I am trying to configure logstash to manage my various log sources, one of which is Mongrel2. The format used by Mongrel2 is tnetstring
, where a log message will take the form
86:9:localhost,12:192.168.33.1,5:57089#10:1411396297#3:GET,1:/,8:HTTP/1.1,3:200#6:145978#]
I want to write my own grok patterns to extract certain fields from the above format. I started by testing my regex on the above message here, the regex is
^(?:[^:]*\:){2}([^,]*)
this matches localhost
. When I use the same regex as a grok pattern in the form
TEST ^(?:[^:]*\:){2}([^,]*)
MONGREL %{TEST:test}
and configure logstash with
filter {
grok {
match => [ "message", "%{MONGREL}" ]
}
}
the same regex results in the match 86:9:localhost
. I can't figure out where I am going wrong? Is is that the regex engine I was using to test is based on Python but the grok filter regex is based on Onigurama?

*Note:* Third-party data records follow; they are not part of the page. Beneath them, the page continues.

First-principles data

## amorphous InGaZnO4, O atom (bonded to 2 In, 1 Ga and 1 Zn; 2.62 Å from the defect) at interstitial H (charge -1; as a hydroxyl; nearest metals Zn at 2.4 Å, Ga at 2.4 Å, Zn at 2.5 Å, In at 2.7 Å and In at 2.8 Å)
r²SCAN results
remark: such values missed their lab check; a learned potential made the glass; metals trap two of the electrons, and in HSE06 such forms are almost never as stable as charge +1
¹⁷O C_Q: 2.72 MHz
electric-field-gradient (EFG) asymmetry η: 0.69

DFT results

Calculations on delta-Er2S3 [P21/m, No. 11] with r2SCAN+rVV10 yield a volume per atom of 22.8 Å³/atom. As measured, it has a volume of 22.95 Å³/atom (diffraction).

With rev-vdW-DF2, we obtain for Li2In2GeSe6 [Cc, No. 9] a calculated VBM–CBM gap of 1.10 eV. In the lab, it shows a band gap of 2.3 eV.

Computed values

compound & symmetry & case & functional & remark & volume [Å³/atom] & measured \\
\hline
Co$_3$Ni$_2$Si$_{10}$ (cobalt nickel silicide) & R$\bar{3}$m & -3% biaxial strain in the (11-20) plane & LDA & - & 12 & - \\
Li3Ag3Sn2 & R3m & +0.5% uniaxial strain along [1-100] & r²SCAN & - & 18 & - \\
Co$_{21}$In$_2$Ge$_6$ (cobalt indium germanide) & Fm$\bar{3}$m & - & GGA-PBE & - & 13 & - \\
Ge$_3$Si$_3$N$_8$ & R$\bar{3}$m & - & PBE+D3(BJ) & - & 9 & - \\
GeSi3C3Sn & P3m1 & +1% uniaxial strain along [1-100] & MACE-MPA-0 (machine-learned potential) & doubtful: it relaxed to a cell whose proportions differ from the given one's by over 8% & 14 & - \\
Ta-Al compound TaAl$_3$ & P4/mmm & - & PET-OMAD-S (machine-learned potential) & - & 16 & TaAl3 (I4/mmm): volume 15.75 Å³/atom (293 K, diffraction) \\
Gd-Sm-Fe-Co compound GdSmFe$_4$Co$_{13}$ & R3m & - & PBE+U & - & 13 & - \\
Y2Sc5AlN8 & C222 & - & GGA-PBEsol & - & 12 & - \\
Sn$_6$S$_5$Se & P$\bar{3}$m1 & - & GGA-PBE & - & 25 & - \\
Y$_3$AlO$_6$ (yttrium aluminum oxide) & R3 & -1.6% biaxial strain in the (0001) plane & GGA-PBEsol & - & 12 & - \\
Bi$_4$NiGa$_7$O$_{18}$ (bismuth nickel gallium oxide) & P2 & - & PBE+U & - & 14 & - \\
CdZnGa$_4$O$_8$ (cadmium zinc gallium oxide) & F$\bar{4}$3m & - & GGA-PBEsol & - & 11 & - \\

compound	symmetry	case	theory	remark	result
cubic Mg2AuSn	F-43m	-	DFT-PBEsol	-	density of states within about 0.2 eV of the Fermi energy 0.493 states/eV per atom; average vF 9.577 10⁵ m/s
tetragonal Sr2HfNbO6	P4/mmm	uniaxial [110] strain of +2.25%	DFT (LDA)	-	density of states within about 0.2 eV of the Fermi energy 0.245 states/eV per atom; E_strain 6.622 meV per atom; uniaxial tensile stress (negative in compression) 7.181 GPa
trigonal Na2CoNiO4	P-3m1	-	PW91	-	density of states within about 0.2 eV of the Fermi energy 0.339 states/eV per atom; spin polarization near EF 86.66 %; largest atomic spin magnetic moment 0.790 Bohr magnetons
Ti3VAl2C2	P3m1	+2% biaxial strain in the (0001) plane, other dimensions held	DFT (LDA)	-	density of states within about 0.2 eV of the Fermi energy 0.474 states/eV per atom
orthorhombic PtNiGeSi	Pmc21	-	DFT-PBEsol	-	density of states within about 0.2 eV of the Fermi energy 0.241 states/eV per atom
trigonal CuBiS2	P3m1	-	DFT (r2SCAN)	-	density of states within about 0.2 eV of the Fermi energy 0.521 states/eV per atom; average vF 3.480 10⁵ m/s
tetragonal Pb2BiNbO6	P4/mmm	-	DFT-PBE	-	density of states within about 0.2 eV of the Fermi energy 0.184 states/eV per atom
TiVO4	I-4m2	on the lattice of TiNbO4	DFT-PBEsol	-	density of states within about 0.2 eV of the Fermi energy 0.615 states/eV per atom; spin polarization near EF 98.69 %; largest atomic spin magnetic moment 1.011 Bohr magnetons
tetragonal Zr2W3N5	I4/mmm	-	DFT-PBEsol	-	density of states within about 0.2 eV of the Fermi energy 0.550 states/eV per atom
trigonal WSnTe4	P3m1	-	LDA+SOC	-	density of states within about 0.2 eV of the Fermi energy 0.745 states/eV per atom
palladium	-	-	DFT (r2SCAN)	-	density of states within about 0.2 eV of the Fermi energy 2.076 states/eV per atom; average vF 2.879 10⁵ m/s
hexagonal Ta2V3C5	P-6m2	keeping the Ta2Nb3C5 lattice	vdW-DF-cx	-	density of states within about 0.2 eV of the Fermi energy 0.762 states/eV per atom; spin polarization near EF 1.56 %; largest atomic spin magnetic moment 0.799 Bohr magnetons
monoclinic Co2NiSn2S2	C2/m	uniaxial [001] strain of -1%	DFT-PBEsol	-	density of states within about 0.2 eV of the Fermi energy 0.754 states/eV per atom; E_strain 0.706 meV per atom; uniaxial tensile stress (negative in compression) -1.508 GPa
trigonal ordered Ga0.5Al0.5Bi	P3m1	-	rSCAN	doubtful: the k-mesh, or the interpolation on it, may be too coarse	density of states within about 0.2 eV of the Fermi energy 0.019 states/eV per atom
rhombohedral CdMnO2	R-3m	-	DFT-PBE	not the ground state; doubtful	density of states within about 0.2 eV of the Fermi energy 0.162 states/eV per atom; spin polarization near EF 84.33 %
tetragonal RhCuAl2	P4/mmm	+1% (001) biaxial strain	DFT-PBE	-	density of states within about 0.2 eV of the Fermi energy 0.336 states/eV per atom; average vF 6.509 10⁵ m/s; E_strain 1.362 meV per atom; average in-plane stress (tensile positive) 1.594 GPa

Calculations on tetragonal Tl2CdI2Cl2 (space group I4/mmm) with r²SCAN+rVV10 yield a ΔE_hull of 15 meV per atom, an atomisation energy per atom of 2.68 eV/atom, a density of 6.07 g/cc and an energy of formation including the spin-orbit interaction of -0.971 eV/atom.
DFT results

At the r²SCAN+rVV10 level, orthorhombic PtIrBr₇ (space group Fddd) shows a calculated band gap of 1.1 eV.
At the HSE06 with spin-orbit coupling level, Pd3Al2S6 (space group Im-3m) shows a calculated band gap of 0.7 eV.
According to r²SCAN, Sc6Fe16Si7 (space group I4/mmm) has a calculated band gap of 0.0 eV.
According to HSE, tetragonal VO(AsO₄) (space group P4/n) has a calculated band gap of 3.6 eV.
At the r²SCAN level, orthorhombic Cu₂MoO₄F₂ (space group Pbcn) shows a calculated band gap of 1.3 eV.
At the r²SCAN level, tetragonal MgNb₂N₄ (space group I4̄2d) shows a calculated band gap of 1.0 eV.
At the HSE level, hexagonal SrO (space group P6₃/mmc) shows a calculated band gap of 4.5 eV. Experimentally, SrO (Fm-3m) has a band gap of 5.8 eV.
At the DD-r²SCANH with spin-orbit coupling level, LaBO3 (space group Pnma) shows a calculated band gap of 8.1 eV.
At the r²SCAN level, orthorhombic Ge₂Si (space group Imma) shows a calculated band gap of 0.1 eV.
According to r²SCAN+rVV10, triclinic Cu₂VS₂ (space group P1) has a calculated band gap of 0.0 eV.
According to r²SCAN+rVV10, monoclinic Mn₂Zn₃Sb₄ (space group Cm) has a calculated band gap of 0.0 eV.
At the G0W0 with spin-orbit coupling level, hexagonal CsZnSb (space group P6₃/mmc) shows a calculated band gap of 1.1 eV.
At the r²SCAN level, monoclinic CaSi₂Sb (space group P2₁/m) shows a calculated band gap of 0.0 eV.
At the GW (G0W0 from HSE06) level, CsSc3In3(NO2)F20 (space group P-1) (start: HSE06) shows a calculated band gap of 9.2 eV.
According to HSE06+D3, orthorhombic N₂S₃Cl (space group Pbca) has a calculated band gap of 1.9 eV.
At the r²SCAN+rVV10 level, orthorhombic IrO(O₂)F (space group Immm) shows a calculated band gap of 0.0 eV.
According to r²SCAN, CuPt2ScO6 (space group P-1) has a calculated band gap of 0.5 eV.
According to r²SCAN+U, orthorhombic LaMnRhO₄ (space group Pnma) has a calculated band gap of 1.3 eV.
According to r²SCAN, orthorhombic K₂Na₃B₃ (space group Cmce) has a calculated band gap of 0.0 eV.
At the HSE level, CsCaCl3F18 (space group P3) shows a calculated band gap of 4.7 eV.
According to r²SCAN+rVV10, alpha-MnTe has a calculated band gap of 0.7 eV. Measurements on it find an optical gap of 1.35 eV (hexagonal, 80 K, optical absorption).
According to G0W0 with spin-orbit coupling, orthorhombic Na₂SnTe₂S (space group Cmc2₁) has a calculated band gap of 2.6 eV.
At the HSE level, Ag11Mg11Fe3AlO3F39 (space group P1) shows a calculated band gap of 2.2 eV.
According to HSE, rhombohedral Hg₃As₄O₁₂Cl₂ (space group R3̄) has a calculated band gap of 2.3 eV.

Calculated properties

transition-state theory on r2SCAN+rVV10 (no better than guessing on published processes) gives the initial uptake of tetrakis(dimethylamido)titanium after the inhibitor acetylacetone (enol) (100 Pa; a layer with a one-molecule gap in each cell wherever it stays) on clean ruthenium (0001) versus OH-terminated amorphous SiO2 (4.1 OH/nm²) (precursor at 10 Pa) (remark: this method missed its lab check on sticking probabilities; first steps on ideal surfaces, not a film's selectivity; one patch of a glass that a learned potential made; the slab has a lower form; this approach missed its lab check on selectivity; uptake on Ru(0001) may be too high; uptake on SiO2 may be too high) a log10 of the ratio of the uptake rate on Ru(0001) to that on SiO2 at 150 °C of 0.0, a log10 of the ratio of the uptake rate on Ru(0001) to that on SiO2 at 250 °C of -0.4 and a log10 of the ratio of the uptake rate on Ru(0001) to that on SiO2 at 350 °C of -1.2.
DFT results

Within r2SCAN+D3(BJ), Bi1 Sb1 Se1 Te2 (C2/m, monoclinic) (+1.6% biaxial strain in the (100) plane, other dimensions held) is found to have a ΔE vs. the undeformed cell of 4.778 meV atom⁻¹ and a mean in-plane stress (negative in compression) of 1.473 GPa. Within optB88-vdW, α-SnO (P4/nmm) (+2.4% biaxial strain in the (001) plane, other dimensions held) is found to have a ΔE vs. the undeformed cell of 10.41 meV atom⁻¹ and a mean in-plane stress (negative in compression) of 3.406 GPa. Within Tersoff (force field), ordered Ge0.25Si0.75 (Fmm2, orthorhombic) (-0.5% uniaxial strain along [001]) is found to have a ΔE vs. the undeformed cell of 0.106 meV atom⁻¹ and a σ (uniaxial, tension positive) of -0.310 GPa. A nanosheet of Mo1 Te2 (-0.5% biaxial strain in its plane) was studied in CHGNet 0.3.0 (machine-learned potential), where its ΔE vs. the undeformed cell equals 0.533 meV atom⁻¹ and its average in-plane stress σ2D (+ tensile, − compressive) equals -0.453 N/m. Within PET-OMat-S+D3(BJ) (machine-learned potential), ordered W0.5Mo0.5S2 (P-6m2, hexagonal) (+0.75% biaxial strain in the (0001) plane) is found to have a ΔE vs. the undeformed cell of 1.639 meV atom⁻¹ and a mean in-plane stress (negative in compression) of 1.967 GPa. Within GGA-PBEsol, LaFeNi4 (P-6m2) (+2.4% biaxial strain in the (11-20) plane, other dimensions held) (remark: doubtful) is found to have a ΔE vs. the undeformed cell of 15.97 meV atom⁻¹. Within PET-MAD-S 1.6+D3(BJ) (machine-learned potential), InGaO3 (R3c) (+3% biaxial strain in the (11-20) plane, other dimensions held) is found to have a ΔE vs. the undeformed cell of 23.47 meV atom⁻¹ and a mean in-plane stress (negative in compression) of 10.54 GPa. Within GGA-PBE, ordered YSc0.5Al0.5N2 (R-3m, rhombohedral) (+1.5% biaxial strain in the (10-10) plane, other dimensions held) is found to have a ΔE vs. the undeformed cell of 7.285 meV atom⁻¹ and a mean in-plane stress (negative in compression) of 6.090 GPa. Within GGA-PBEsol, MgZn2O3 (C2/m) (-0.8% uniaxial strain along [100]) is found to have a ΔE vs. the undeformed cell of 0.483 meV atom⁻¹ and a σ (uniaxial, tension positive) of -1.840 GPa. Within GGA-PBEsol, wurtzite InAs (+0.5% biaxial strain in the (0001) plane) is found to have a ΔE vs. the undeformed cell of 0.365 meV atom⁻¹ and a mean in-plane stress (negative in compression) of 0.589 GPa. CdZnSn2O6 (R3) (+1.12% shear strain between [1-100] and [0001]) was studied in GGA-PBE, where its ΔE vs. the undeformed cell equals 0.108 meV atom⁻¹ and its shear stress equals 0.241 GPa. Within PET-MAD-S 1.6 (machine-learned potential), Hf3 N7 Ti1 Zr3 (I4mm, tetragonal) (-2.4% biaxial strain in the (100) plane) is found to have a ΔE vs. the undeformed cell of 18.56 meV atom⁻¹ and a mean in-plane stress (negative in compression) of -11.04 GPa.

Currently testing it in grokdebug with the following input
86:9:localhost,12:192.168.33.1,5:57089#10:1411396297#3:GET,1:/,8:HTTP/1.1,3:200#6:145978#]
and the following pattern
(?<hostname>^(?:[^:]*\:){2}([^,]*))
resulting in
{
"hostname": [
[
"86:9:localhost"
]
]
}
where I want
{
"hostname": [
[
"localhost"
]
]
}
A pattern like this will extract the host name:
^(\d+)?:(\d+)?:(?<hostname>[^,]+),
Or writing it in a similar manner that you already wrote it:
^(?:[^:]*\:){2}(?<hostname>[^,]*)
The capture name needs to be inside the parenthesis that you want to capture... your pattern was capturing everything up to that point.